What is the business model?
Enterprises are right to ask how a vendor makes money. A vendor's business model tells you whether its incentives are aligned with yours, and whether it will still be around - and still motivated to serve you - in ten years. With an open-source company, the question is sharper: if the software is free, where does the business come from, and is it sustainable?
This page answers that directly.
The two common open-source models - and why Frappe uses neither
Open-source companies typically earn in one of two ways:
- Open-core - the basic product is free, but the features that serious users need are locked behind a paywall. You start free and pay to unlock what you actually require.
- Services - the software is free to run yourself, and the company earns by selling support, guarantees, and priority assistance around it.
Both are legitimate. Frappe uses neither as its primary model. Frappe does not lock features behind paywalls, and it does not earn most of its revenue from services.
Frappe's model: hosting
Frappe earns primarily by hosting the software it builds, through Frappe Cloud.
The logic follows the customer's actual journey. Enterprises adopt Frappe's applications as an alternative to expensive, inflexible, licensed software - they want the flexibility and control. But they soon meet a reality that applies to all open-source software: the software may be free, but running it well is hard. A production system with real users and real data needs installation, safe upgrades, backups, monitoring, security patching, performance tuning, and scaling as usage grows.
Frappe Cloud exists to absorb all of that. It is managed infrastructure for Frappe applications, taking responsibility for hosting, backups, upgrades, monitoring, security, and uptime - bundled with first-party application support. It lets your team focus on using the software instead of operating it.
That is what customers pay Frappe for: compute, storage, and the support that comes included.
Watch this video to know more: How does Frappe make money?
Compute-based pricing, not per-user pricing
This is one of the most important commercial distinctions for any buyer, and it is where Frappe departs sharply from conventional SaaS.
Most business SaaS charges per user - every person who needs access is another seat on the bill, whether or not they use the system heavily or at all. Frappe does not do this. Frappe Cloud uses compute-based pricing: you pay for the resources your system actually consumes, not for how many people can log in.
The practical consequences:
- If your usage is modest, your bill stays modest - regardless of headcount.
- As usage grows, cost grows gradually and predictably, rather than stepping up with every new employee.
- For organisations with many occasional or light users, this often produces dramatically lower long-term costs than per-user licensing.
The strategic point underneath the pricing: Frappe does not make money by forcing you to buy more licences. It makes money when your usage genuinely grows. That aligns the vendor's incentive with your success rather than with seat expansion - a meaningful difference when you are signing up for a system you expect to run for years.
Current Frappe Cloud plans and pricing are detailed at frappe.io/cloud/pricing and in Pricing and total cost of ownership.

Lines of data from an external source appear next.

CaB₂C₆ (Fmm2); r²SCAN, quasi-harmonic to first order; thermodynamic Gruneisen parameter γth at T = 300 K from the r2SCAN meta-GGA: 0.74; constant-volume thermal pressure coefficient at 300 K from the r2SCAN functional: 1.18 MPa/K
KNa2ScI6 (R3); r²SCAN+rVV10; net magnetic moment μ: 0.00 μB/atom
CoPS (Pbca); r2SCAN; calculated band gap: 1.22 eV [measured: CoPS (pyrite-type derivative, tetragonal): band gap = 0.4 eV (298 K)]
(102) ErCoB surface (Pnma), no spin; r2SCAN; surface formation energy: 1.65 J/m²
Cr₃MnAl₂ (P4mm); r2SCAN; net magnetic moment μ: 0.11 μB/atom
Na₃Sr₃GaAs₄ (P6₃mc); r2SCAN; E_form: -1.01 eV atom⁻¹
Dy₃AsS₂ (Immm); r2SCAN; B0: 96 GPa
KMgBr₃ (Pnma); r2SCAN; crystal density: 3.51 g/cm^3; ΔE vs. competing phases: -8 meV per atom; atomization energy per atom: 3.15 eV atom⁻¹
KCuMg₃V₃O₁₂ (C2/c); r²SCAN+U; net magnetic moment μ: 0.00 μB/atom
MgMnAl (Imma); r2SCAN; calculated band gap: 0.00 eV
YCu₂O₄ (C2/c); spin-polarised G0W0@HSE06 (with r²SCAN+U's spin-orbit coupling added); conduction band edge spin splitting (HSE06+G0W0 with SOC): 0.00 eV; QP band gap Eg (G0W0/HSE06, with SOC): 2.29 eV; E(lowest empty d) − E_CBM (G₀W₀/HSE06 + SOC): 0.00 eV
HgSbP (C2), (010) surface; r²SCAN+rVV10 (remark: perhaps lowered by a distortion); surface formation energy: 0.55 J/m²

Watch this video to know more: What is Frappe's pricing methodology?
Where Frappe's revenue comes from
For transparency, this is the approximate shape of Frappe's revenue at the time of writing. These figures are directional and will shift over time, but they show clearly where the business sits:
| Source | Approximate contribution |
|---|---|
| Frappe Cloud (hosting) | ~80% |
| Enterprise services (priority support) | 8–10% |
| Partnership fees | 3–5% |
| Frappe School (training and certification) | 2–3% |
| Other | <1% |
The takeaway for a buyer: the overwhelming majority of Frappe's revenue comes from hosting customers who choose to stay - a recurring, usage-aligned base, not one-time licence sales or locked-in contracts.
Who pays Frappe
Frappe Cloud serves three broad types of customer, which is useful context for understanding the ecosystem you would be joining:
- Partners and consultants rent dedicated or shared servers to host their customers' systems, and pay Frappe for the compute. Frappe grows as they grow.
- Businesses - SMBs and enterprises want modern ERP and business software without licensing costs. SMBs pay for hosting; enterprises pay for hosting plus priority services.
- Developers and product companies build their own applications on the Frappe Framework and host them on Frappe Cloud - earning from their apps while paying Frappe for the hosting.
Different needs, one common foundation: reliable, well-designed open-source software, operated well.
Why the model is sustainable - and aligned with you
It is worth stating the conclusion plainly, because it answers the vendor-risk question directly. Frappe does not earn in spite of being open source; it earns because it is open source - by taking responsibility for everything that comes after the code ships. The model is recurring rather than transactional, aligned with customer usage rather than seat count, and diversified across hosting, services, partners, and training. For anyone weighing long-term vendor stability, that is a healthier foundation than a licence-renewal business built on lock-in.